Last updated on March 9th, 2021 at 04:35 pm by Bill Tsouvalas

There will come a time where couples will find themselves needing that financial boost to take care of their expenses. Taking out a joint personal loan can be the solution, but there are a few things that need to be discussed before taking out a loan. Here are 6 things to discuss before taking out a personal loan..

Joint application personal loan

1. Have you checked your credit score?

Applying for a joint personal loan can increase your chances of getting a loan that comes with a low interest rate, especially if you both have a good credit score. It is important to check your credit score before you apply for a loan. According to an Experian survey, 71% of people never checked their credit score before, 32% didn’t know how to and 24% don’t know what a credit score is. Your credit score will prove your creditworthiness, and the higher the score the better. Credit score according to ranking is:

  • 579 and below: Poor
  • 580-669: Fair
  • 670-739: Good
  • 740-799: Very good
  • 800+: Exceptional

2. What you plan on using it for

It is vital to assess your reason for taking out a personal loan. If it’s something that you both can afford to save towards, you will be better off not taking out a personal loan. However, once you have discussed your reasons why you need a personal loan it will give you a clear direction of how much you need to adequately cover expenses. It can also help you narrow down your search on finding a loan that comes with suitable features.
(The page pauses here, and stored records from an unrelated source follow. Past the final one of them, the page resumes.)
# Values estimated by a neural network for known or invented materials

[an ML model of a dielectric-dependent hybrid+SOC] KSbO3/PbTiO3 on SrTiO3(001) (remark: this method failed a lab check): valence band offset of the first layer with respect to the second layer = -1.6 eV
[ML-DFT-HSE06] (011)-oriented Ag₂SnO₈P₂ surface in P2₁/c, from the bulk band edges: ionization potential = 7.8 eV
[ML-r2SCAN+U] CeLiO₂ in P2₁/c: CBM effective mass = 4 m_e
[ML-r2SCAN+rVV10] TiSrBaSe₄ in P2₁/m: mh* = 0.9 m_e
[ML-DFT-r2SCAN] AlSeF in P6̄m2: ε∞ (r2SCAN) = 4.3
[ML-RPBE] (100)-oriented Cu₃LuO₃ surface in Im3̄: Ead of H using RPBE = 0.1 eV
[ML-DFT-r2SCAN] (0001)-oriented TiZr₅Sr₂₄O₃₆ surface in P3̄: ionization potential = 3.8 eV
[an ML model of a dielectric-dependent hybrid+SOC] interface of Bi₀.₅Y₀.₅ScO₃ with lanthanum scandate on PbZr₀.₅Ti₀.₅O₃(001) (remark: this method failed a lab check): conduction band offset of the second layer with respect to the first layer = 1.2 eV
[ML-DFT-r2SCAN] IrLaCaO₆ in P3̄1c: free-carrier plasma frequency = 1.0 eV
[ML-DFT-HSE06] SrSiAs₂ in I4̄2d, arsenic vacancy (V_{As}) (remark: further charges may be stable): E(+1/0) - E_VBM = 0.5 eV
[ML-DFT-HSE06] Al₂O₃-La₂O₃-Y₂O₃ glass (molar ratio 93:6:1) (remark: a learned potential made the glass): predicted bandgap energy with band tails included = 5.3 eV
[ML-DFT-r2SCAN] LaN₄ in I4₁/amd: resistivity ρ at 300 K = 33 μΩ cm
[an ML model of a learned potential] amorphous Si83Ta14Ti3 oxide: mass density = 2.9 g/cm^3
[ML-r2SCAN+rVV10] (0001)-oriented TbBrF₂ surface in R3̄m (remark: 4f levels left out): ionization potential = 8.1 eV
[ML-DFT-HSE06] CdCu₂SiSeS₃ in Cm, gallium incorporated on the cadmium sublattice (Ga_{Cd}) (remark: further charges may be stable): E(+1/0) - E_VBM = 1.7 eV
[ML-DFT-r2SCAN] Ir2InGa in P4/mmm: free-carrier plasma frequency = 5.9 eV
[ML-DFT-r2SCAN] Mo₃Re/a-Al₂O₃ interface (remark: a learned potential made the glass): unrelaxed work of separation = 2.4 J m-2
[ML-r2SCAN+rVV10] C₆H₂O₂N₂Cl₂ in P1̄: formation energy = -0.1 eV/atom
[ML-DFT-r2SCAN] Pt₂CaAsP in Pmmn: free-carrier plasma frequency = 4.0 eV
[ML-DFT-r2SCAN] (100)-oriented CaKH₃ surface in Pnma: surface energy σ = 0.5 J m-2
[ML-DFT-r2SCAN] HfMn₂O₇ in Pmmn: mh* = 4 m_e
[ML-r2SCAN+rVV10] Rb₂PoBr₆ in P2₁/c: predicted bandgap = 2.9 eV
[ML-r2SCAN+rVV10] (201̄)-oriented LiGeSeS surface in C2/m: surface energy σ = 0.3 J m-2
[ML-DFT-r2SCAN] AlNiGd₃O₇ in P4̄ (remark: without LO-TO splitting): top zone-centre optical mode = 771 cm⁻¹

3. Will you be able to afford a personal loan?

The Australian Bureau of Statistics found that Aussies took out $5, 777 million worth of personal loans to take care of various expenses in October 2018. One common mistake that people make is to take out a personal loan without checking if they will be able to meet the repayments on it. It is vital to check if the loan comes with an interest rate and a loan term in which you will be able to comfortably pay off without defaulting on it.

4. Can you cover the ongoing costs and fees?

There is more to a loan than the low interest rate, which is why you need to check the fine print. Most loans come with ongoing fees and charges that can affect your monthly repayments. Make sure to check if there any penalty fees that come with making an early repayment. It is better to not take out a loan that you have not checked for such expenses which can wreak havoc on your budget later on.

5. Have you compared your options?

Settling for the first loan that appears to have the best rate can cost you in the long run. Comparing loan from various lenders can help you find a loan that comes with the best rate that is suitable for your needs. You may also find a lender who will be able to give you an increased amount, which is why it pays to compare.

6. Have you spoken to a financial advisor?

Speaking to a financial advisor can put you in a good position to know what options are out there and which will be best suited for you. It can also help you avoid making a costly mistake.